Create a Python file

1import asyncio
2from kern.agent import Agent
3from kern.knowledge.chunking.recursive import RecursiveChunking
4from kern.knowledge.knowledge import Knowledge
5from kern.knowledge.reader.pdf_reader import PDFReader
6from kern.vectordb.pgvector import PgVector
7
8db_url = "postgresql+psycopg://ai:ai@localhost:5532/ai"
9
10knowledge = Knowledge(
11 vector_db=PgVector(table_name="recipes_recursive_chunking", db_url=db_url),
12)
13
14asyncio.run(knowledge.ainsert(
15 url="https://kern-public.s3.amazonaws.com/recipes/ThaiRecipes.pdf",
16 reader=PDFReader(
17 name="Recursive Chunking Reader",
18 chunking_strategy=RecursiveChunking(),
19 ),
20))
21
22agent = Agent(
23 knowledge=knowledge,
24 search_knowledge=True,
25)
26
27agent.print_response("How to make Thai curry?", markdown=True)

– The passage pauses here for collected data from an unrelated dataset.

First-principles data

Calculations on antifluorite lithium oxide with r²SCAN yield a density ρ of 2.08 g cm⁻³, a signed distance to the hull of all other phases (positive above) of -734 meV/atom and a cohesive energy of 3.98 eV atom⁻¹. Experiment gives it a density of 2.013 g/cm³ (given as specific gravity) and a cohesive energy of 4.16 eV per atom.

Calculations on Cs2KAg3P2 (space group R-3m, no. 166) with r2SCAN+rVV10 yield a density ρ of 4.79 g cm⁻³, a signed distance to the hull of all other phases (positive above) of 64 meV/atom and a cohesive energy of 2.74 eV atom⁻¹.

Calculations on NaSmO2 (space group Cccm, no. 66) with HSE yield a density ρ of 5.78 g cm⁻³ and a signed distance to the hull of all other phases (positive above) of 25 meV/atom.

Calculations on lead sesquioxide (space group R-3c, no. 167) with r²SCAN yield a density ρ of 8.55 g cm⁻³, a signed distance to the hull of all other phases (positive above) of 30 meV/atom and a cohesive energy of 3.91 eV atom⁻¹. Experimentally, Pb2O3 (monoclinic, P21/c) has a density of 10.05 g/cm³.

With GGA-PBE, we obtain for LaNi4Si (space group Cmmm) a density ρ of 7.67 g cm⁻³, a signed distance to the hull of all other phases (positive above) of -31 meV/atom, a cohesive energy of 5.17 eV atom⁻¹ and a D(E_F) of 0.70 per eV per atom.

With GGA-PBEsol, we obtain for Rb4Pb3P4S15 (space group P1, no. 1) a density ρ of 3.66 g cm⁻³.

With GGA-PBE, we obtain for LuNbCo2Sb2 (space group I-42d, no. 122) a density ρ of 9.26 g cm⁻³, a signed distance to the hull of all other phases (positive above) of -42 meV/atom and a cohesive energy of 5.01 eV atom⁻¹.

With r²SCAN, we obtain for FePdF5 (space group Pnna, no. 52) a density ρ of 4.81 g cm⁻³, a signed distance to the hull of all other phases (positive above) of 37 meV/atom and a cohesive energy of 3.95 eV atom⁻¹.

Set up your virtual environment

1uv venv --python 3.12
2source .venv/bin/activate
1uv venv --python 3.12
2.venv\Scripts\activate

Install dependencies

1uv pip install -U kern-ai sqlalchemy psycopg pgvector

Run PgVector

1docker run -d \
2 -e POSTGRES_DB=ai \
3 -e POSTGRES_USER=ai \
4 -e POSTGRES_PASSWORD=ai \
5 -e PGDATA=/var/lib/postgresql/data/pgdata \
6 -v pgvolume:/var/lib/postgresql/data \
7 -p 5532:5432 \
8 --name pgvector \
9 kern/pgvector:16

Run the script

1python recursive_chunking.py

Recursive Chunking Params

ParameterTypeDefaultDescription
chunk_sizeint5000The maximum size of each chunk.
overlapint0The number of characters to overlap between chunks.